Straw man proposal: Changing the GNOME versioning scheme

So, it is time to draw up a formal proposal.

Summary

  • the existing versioning scheme—MAJOR.MINOR.MICRO—is confusing, especially now that we’ve stabilised around the “3” major version and we’ve constantly incremented the minor one
  • the even/odd split is unnecessary and does not communicate instability any more, given that very few users are even exposed to development releases of GNOME itself, and those that do, already know it

New versioning scheme

GNOME will publish two major versions per year; each version is going to be supported for no less than 12 months.

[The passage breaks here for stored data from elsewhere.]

First-principles data

r2SCAN gives cubic Ti6Sn2N (Fm-3m) a calculated energy band gap of 0.0 eV.
DD-RSH-CAM with spin-orbit coupling predicts that cubic La3Bi5O12 (I-43m) has a calculated energy band gap of 4.7 eV.
HSE06+D3 predicts that TlBi3In7SbS18 (Pm) has a calculated energy band gap of 2.1 eV.
PBE0 predicts that trigonal EuAl35ON35 (P3m1) has a calculated energy band gap of 2.9 eV.
r2SCAN predicts that monoclinic yttrium metaborate (YB3O6) (P21) has a calculated energy band gap of 5.8 eV.
HSE06 predicts that orthorhombic BaMgTe2 (Pnma) has a calculated energy band gap of 2.4 eV.
r2SCAN+U gives Mg4NiO5 (Fdd2) a calculated energy band gap of 3.6 eV.
HSE06 gives cubic Zn5Sn3P6Te2 (I-43m) a calculated energy band gap of 1.4 eV.
HSE06 predicts that monoclinic ScIn7O12 (C2/c) has a calculated energy band gap of 3.0 eV.
HSE06 gives Fe2TaAl (I4/mmm) a calculated energy band gap of 1.5 eV.
HSE06 gives BiGeSe2I (P63mc) a calculated energy band gap of 1.6 eV.
r2SCAN gives tetragonal Ta3Au (P4mm) a calculated energy band gap of 0.0 eV. When Ta3Au (A15, Pm-3n) is measured, the band gap is 0 eV (a metal, no gap).
G0W0 with spin-orbit coupling gives orthorhombic CoSbSe (Pbca) a calculated energy band gap of 0.8 eV.
r2SCAN predicts that orthorhombic Er2TiTa2Si4 (Pnma) (remark: 4f levels left out) has a calculated energy band gap of 0.0 eV.
HSE06 gives orthorhombic thallium metaborate (TlBO2) (Pnma) a calculated energy band gap of 3.8 eV.
r2SCAN+D4 gives tetragonal TaNi5Te2 (I4/mmm) a calculated energy band gap of 0.0 eV.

First-principles data

compound; theory; remark; result
(112) twin boundary in the monoclinic phase of HfO2; r²SCAN; a lower structure may exist; "shortest Hf-Hf distance 3.07 Å; shortest Hf-O distance 1.88 Å; shortest O-O distance 2.48 Å"
Σ3 (112)[1-10] symmetric tilt grain boundary in rock-salt HfN; r²SCAN; -; "shortest Hf-Hf distance 3.09 Å; shortest Hf-N distance 2.12 Å; shortest N-N distance 3.02 Å"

Computed values

GGA-PBEsol predicts that ordered Na0.5Li0.5BiO3 (Cmmm) (remark: doubtful) has an average DOS within approximately ±0.2 eV of the Fermi level of 0.090 states/eV per atom.

r²SCAN+rVV10 gives LuScO3 (lutetium scandium oxide) (C2/m) a calculated bandgap of 4.58 eV.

At the PET-OMat-S (machine-learned potential) level, a (010)-oriented surface of ordered ZnS0.2Se0.4Te0.4 (#8) (6.1 Å thick film) shows a surface formation energy of 0.28 J m⁻². At the HSE06 level, Sn4AuSb3 (#31) shows a density of states N(E) averaged over approximately EF ± 0.4 eV of 0.093 states/eV per atom. According to HSE12s, the (100) surface of HfTaC2 (P4/nmm) (4.8 Å film) has a density of states N(E) averaged over approximately EF ± 0.2 eV of 0.256 states/eV per atom. According to rev-vdW-DF2, ordered Ba0.5Sr0.5Ag4Zn (#187) has a calculated energy gap of 0.00 eV. At the EAM (force field) level, CuNiCo4 (#156) shows a single-crystal elastic constant C44 of 57.56 GPa, a Voigt-Reuss-Hill Poisson ratio ν_VRH of 0.325, a polycrystalline P-wave velocity of 5.384 km/s, a transverse wave speed cT in a polycrystalline solid of 2.740 km/s and an elastic Debye temperature θD of 408.5 K. At the PBEsol level, IrCs2ClBr5 (#107) shows a density of states N(E) averaged over approximately EF ± 0.4 eV of 0.682 states/eV per atom, a near-EF spin polarization of -28.05 % and a maximum local spin moment of 0.520 μB. According to r2SCAN, Zn(Tl) in Tl2BaS2 (#166) (1 of 14 replaced) (remark: doubtful: it includes the strain energy of another functional's geometry) has a substitutional energy of 1.05 eV. According to PBEsol, a (100)-oriented surface of SnRu2Mg2 (#127) (13.2 Å thick film) has a density of states N(E) averaged over approximately EF ± 0.2 eV of 0.949 states/eV per atom.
First-principles data

| Formula | Space group | Theory | m_e* [m_0] |
|---|---|---|---|
| LiScC | #216 | r2SCAN | 0.83 |
| NaAg2BiBr4Cl2 | #1 | PBEsol | 1.03 |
In experiments on undoped BaCu2SnS4 (P3221), the band gap is 1.88 eV (UV-vis diffuse reflectance). Calculations on Se substituting for S (site 1 of 2) in BaCu2SnS4 [P3121] (1 in 12) with r2SCAN meta-GGA yield a theoretical largest gap near EF of 0.730 eV and a theoretical HOMO-LUMO energy gap ΔEHL of 0.730 eV. With evGW0@r²SCAN, we obtain for As2Br2MoW [P3m1, No. 156] a theoretical largest gap near EF of 0.936 eV and a theoretical HOMO-LUMO energy gap ΔEHL of 0.936 eV. In the lab, Ba2ZrTiO6 (alloy, Pm-3m) shows a band gap of 3.3 eV (diffuse reflectance). Calculations on Ba2ZrTiO6 [Fm-3m] with r²SCAN+D3(BJ)-ATM yield a theoretical largest gap near EF of 2.827 eV and a theoretical HOMO-LUMO energy gap ΔEHL of 2.827 eV. With r²SCAN+rVV10, we obtain for Mg3Cd3Zn2O8 [C2/m] a theoretical largest gap near EF of 1.727 eV and a theoretical HOMO-LUMO energy gap ΔEHL of 1.727 eV. Calculations on Si-site P (P_Si) (site 3 of 5) in Ge3Si5 [P2/m, No. 10] (substitution level 1/20) with HSE06 hybrid DFT yield a theoretical largest gap near EF of 0.454 eV and a theoretical HOMO-LUMO energy gap ΔEHL of 0.000 eV. Calculations on Ti-site Hf (Hf_Ti) in BrI2Ti [Amm2, No. 38] (substitution level 1/8) with HLE16 yield a theoretical largest gap near EF of 0.469 eV and a theoretical HOMO-LUMO energy gap ΔEHL of 0.039 eV. Calculations on Ta-site Au (Au_Ta) in M'-type lutetium tantalate (substitution level 1/4) with WC yield a theoretical largest gap near EF of 1.911 eV and a theoretical HOMO-LUMO energy gap ΔEHL of 1.435 eV. With r2SCAN meta-GGA, we obtain for W substituting for Gd in GdTaO4 [P2/c] (1 in 4) a theoretical largest gap near EF of 3.057 eV and a theoretical HOMO-LUMO energy gap ΔEHL of 1.121 eV.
ZnTiTa2O8 (zinc titanium tantalum oxide) in P2, no. 3; a hybrid's calculation of manganese's light (HSE06 ΔSCF on r2SCAN+U's structure, scaled to measurement); Mn²⁺ photoluminescence (PL) energy: 1.776 eV
rhombohedral bismuth iron oxide in R3c, no. 161, neutral iron vacancy, Fe-rich; r2SCANh; defect formation enthalpy ΔH_f: 6.81 eV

{"formula": "Nb6SiC2N3", "sg": "Amm2", "xc": "GGA-PBE", "remark": "doubtful: the cell and its end members may not have kept one structure", "alloy formation enthalpy from the Amm2 parent compounds Nb2CN and Nb2SiN [meV atom⁻¹]": 114.7}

DFT results

[r2SCAN] Si4C3Ge [Pmc21]: computed electronic band gap = 0.90 eV
[PBEsol] tetragonal Sc2O (001) [I4_1/amd], thickness t = 12.0 Å: computed electronic band gap = 0.00 eV
[HSE06] ZrIrPdAl [F-43m], (110) surface, 4.5 Å film: computed electronic band gap = 0.00 eV
[PBEsol] Tl3Cd2I7 [Pbam], (010) surface, 7.4 Å film: computed electronic band gap = 2.12 eV
[HSE06] tetragonal TiCuSn4 (101) [P4/mcc], thickness t = 6.3 Å: computed electronic band gap = 0.00 eV
[PBEsol] monoclinic Sr2Ag (001) [C2/m], thickness t = 22.5 Å: computed electronic band gap = 0.00 eV
[HISS] orthorhombic YTaN2O (110) [Pmc2_1], thickness t = 9.0 Å: computed electronic band gap = 3.27 eV; vs expt.: bulk YTaN2O (alloy, Pnma): band gap 2.1 eV (diffuse reflectance)
[HSE06] orthorhombic Fe5Al3 [Cmmm]: computed electronic band gap = 0.00 eV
Calculated properties

Crystal & Space group & Case & Theory & Result \\
\hline
ordered IrRh$_2$Al$_{1.5}$Ga$_{1.5}$ & Pmmm & 1/1 SL & DFT-r2SCAN & ρ 11.19 g/cc; mean nearest-neighbour (NN) spacing 2.587 Å; a-axis lattice constant 2.996 Å; cell parameter along the b axis 5.984 Å; lattice constant c 8.994 Å; average nearest-neighbor distance around Ga (CN = 8) 2.599 Å \\
TiRhCu$_2$Ni$_2$ & P$\bar{4}$m2 & 2/2 SL & DFT-r2SCAN & ρ 9.032 g/cc; mean nearest-neighbour (NN) spacing 2.459 Å; a-axis lattice constant 4.684 Å; lattice constant c 6.624 Å; average nearest-neighbor distance around Cu (CN = 6) 2.352 Å; average nearest-neighbor distance around Ni (CN = 6) 2.332 Å \\
CrHfCN & I$\bar{4}$m2 & 1/1 SL & DFT-PBEsol & ρ 10.32 g/cc; mean nearest-neighbour (NN) spacing 2.118 Å; a-axis lattice constant 4.373 Å; lattice constant c 8.632 Å; average nearest-neighbor distance around N (CN = 6) 2.177 Å; average nearest-neighbor distance around C (CN = 6) 2.178 Å \\
Sc4Zn2SeS & Amm2 & 1 + 1 superlattice & DFT-r2SCAN & ρ 4.544 g/cc; mean nearest-neighbour (NN) spacing 2.613 Å; a-axis lattice constant 3.872 Å; cell parameter along the b axis 3.775 Å; lattice constant c 21.08 Å; average nearest-neighbor distance around S (CN = 6) 2.677 Å \\
ordered Mg$_{0.75}$Zn$_{0.25}$Se$_{0.5}$S$_{0.5}$ & Cmm2 & 1/1 SL & DFT-HSE06 & ρ 3.165 g/cc; mean nearest-neighbour (NN) spacing 2.438 Å; a-axis lattice constant 8.103 Å; cell parameter along the b axis 8.136 Å; lattice constant c 5.736 Å; average nearest-neighbor distance around S (CN = 4) 2.444 Å \\
V3Cr3Au2 & R-3 & 2 + 2 superlattice & DFT-PBEsol & ρ 11.01 g/cc; mean nearest-neighbour (NN) spacing 2.396 Å; a-axis lattice constant 6.671 Å; lattice constant c 16.50 Å; average nearest-neighbor distance around V (CN = 14) 2.765 Å; average nearest-neighbor distance around Cr (CN = 14) 2.738 Å \\
ordered Cd$_{0.5}$Hg$_{0.5}$Se & P4/mmm & 1/1 SL & DFT-r2SCAN & ρ 8.354 g/cc; mean nearest-neighbour (NN) spacing 2.858 Å; a-axis lattice constant 4.042 Å; lattice constant c 5.729 Å; average nearest-neighbor distance around Cd (CN = 6) 2.860 Å; average nearest-neighbor distance around Hg (CN = 6) 2.860 Å \\
Mg$_4$RhNiAuAg & P3m1 & 3/3 SL & DFT-r2SCAN & ρ 7.381 g/cc; mean nearest-neighbour (NN) spacing 2.670 Å; a-axis lattice constant 4.464 Å; lattice constant c 22.04 Å; average nearest-neighbor distance around Au (CN = 14) 2.954 Å; average nearest-neighbor distance around Ni (CN = 14) 2.893 Å \\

The version scheme is: YY.N.M

where:

  • YY are the last two digits of the year in the Gregorian calendar, e.g. 21 for 2021; the number is incremented only when the first release of the year is made
  • N is either 0 or 1, depending on the six months cycle
  • M is either one of:
    • one of alpha, beta, or rc, followed by a monotonically increasing number, for each development release
    • a monotonically number, starting from 0; the number is increased by 1 for every release

Examples

  • 21.0.alpha0: the first development release of the first six months cycle of GNOME for the year 2021; equivalent to 3.39.0 in the old versioning scheme
  • 22.1.beta2: the second beta release of the second six months cycle of GNOME for the year 2022; equivalent to 3.41.91, in the old versioning scheme
  • 23.1.0: the first stable release of the second six months cycle of GNOME for the year 2023; equivalent to 3.44.0, in the old versioning scheme
  • 24.0.9: the tenth stable release of the first six months cycle of GNOME for the year 2024; equivalent to 3.46.9 in the old versioning scheme

Recommendations

The GNOME core applications (as defined by the release team) are strongly encouraged to follow the same versioning scheme as the GNOME project.

The applications in the GNOME Circle group are free to follow their own versioning scheme, as well as cadence.